### WHAT THE TASK ASKS:
According to the time travel passage, how far back does Carol travel before she pets a cat?

### PAGE EXTRACT:
--- START ---

In other words, the most the Grandfather Paradox shows is that backwards time
travel is impossible only if it is used to upset the conditions that allowed
the backwards time travel to happen. Using
this approach, we can concede that Sally cannot travel back in time to kill her
grandfather (because once she does, there will be no Sally to travel back in
time to kill her grandfather), while still imagining all sorts of travel to the
past that might be possible: Jim travels back 100 years and drinks some water
from an isolated stream; Carol travels back 40 years and pets a cat; Roger
travels back two weeks and moves a book from one end of a bookshelf to another.
This type of explanation is referred to as the “self-consistent” approach. It
says that backwards time travel is possible, so long as anything the time
traveler does is “self-consistent” with the set of circumstances that allowed
the time travel in the first place.

The problem
with this approach is that it is very difficult—if not impossible—to know what
actions in the past will affect the future. The Grandfather Paradox is gripping
because it offers a stark and obvious example of an action in the past that
prevents the time travel itself. But how would it ever be possible to determine
whether any action—a sip of water from a stream, a stroke underneath a cat’s
chin, or moving a book from one place to another—affects the future in some way
that is inconsistent with the time travel that made the action possible? Unless
and until we can say for certain that a particular event will not have such an
effect, the “self-consistent” approach will be an unsatisfying response to the
Grandfather Paradox.

--- END ---

### EXCERPTED DATA:
--- START ---

DFT results

formula & symmetry & system & method & remark & result \\
\hline
Hf9Zr6PSe20Te9 & P31m & - & rVV10 & - & near-Fermi-level density of states (DOS, window half-width ≈ 0.4 eV) 0.222 states/eV per atom \\
(010) Cd2HgO3 surface & Imm2 & 5.4 Å slab & HSE06 & - & ionisation energy 6.14 eV \\
BiMnSe3 & P21/m & (010) surface, 7.3 Å film & PBEsol+DMFT & - & largest paramagnetic-state d-shell local moment at long times 3.707 μB; largest instantaneous d-shell magnetic moment 3.858 μB \\
HfPd5Cu2 & C2/m & neutral vacancy on the Pd sublattice (V_{Pd}) (next to 4 Cu, 2 Hf and 6 Pd), 32 atoms per supercell, pure elements as reference & PBEsol & - & E_form 2.04 eV \\
Bi2WO6 & P4_2/mnm & neutral H interstitial (H_{i}), cell size N_atoms = 36 & AM05 & - & net spin magnetisation per cell 0.999 μB \\
(0001) ordered W0.6Mo0.4 surface & R-3m & 13.6 Å slab & LDA & - & near-Fermi-level density of states (DOS, window half-width ≈ 0.2 eV) 0.650 states/eV per atom \\
Ta2NbWC3 & R3m & (11-20) surface, 6.2 Å film & r2SCAN+SOC & - & near-Fermi-level density of states (DOS, window half-width ≈ 0.2 eV) 0.541 states/eV per atom \\
ScCu2Al & Fm-3m & neutral Cu-on-Al antisite, 32-atom cell, from the pure elements & PET-OMat-S (machine-learned potential) & - & E_form 1.14 eV \\
(010) Pd5Se surface & C2/m & 8.7 Å slab & r2SCAN & - & work function 4.96 eV \\
Ag2BiO3 & Pnn2 & substitutional Br on the O site (Br_{O}) (site 1 of 3), substitution level 1/12 & LDA & - & net spin magnetisation per cell 0.988 μB; maximum local spin moment 0.142 μB \\
(010) YbBr2 surface & Pbcn & 8.1 Å slab & TM & 4f levels left out & calculated electronic band gap 4.28 eV \\
LaAu7Zn5 & C2 & Pt substituting for Au (next to 9 Au, 1 La and 4 Zn), 1 in 14 & r2SCAN+rVV10 & - & near-Fermi-level density of states (DOS, window half-width ≈ 0.4 eV) 0.327 states/eV per atom \\
(001) LaPtGe2 surface & Cmcm & 8.8 Å slab & r2SCAN & - & surface formation energy 1.00 J m-2 \\
(11-20) IrCo2NiGa4 surface & R-3m & 4.1 Å slab & HSE06 & - & calculated electronic band gap 0.00 eV \\
Co2FeAl & Fm-3m & substitutional In on the Co site (In_{Co}), substitution level 1/16 & PBEsol+DMFT & - & largest paramagnetic-state d-shell local moment at long times 2.526 μB; largest instantaneous d-shell magnetic moment 2.744 μB \\
Ir3Pt & R-3m & (11-20) surface, 6.8 Å film & HSE06 & doubtful: it includes the strain energy of another functional's geometry & surface formation energy 2.85 J m-2 \\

--- END ---

### FINAL ANSWER:
40 years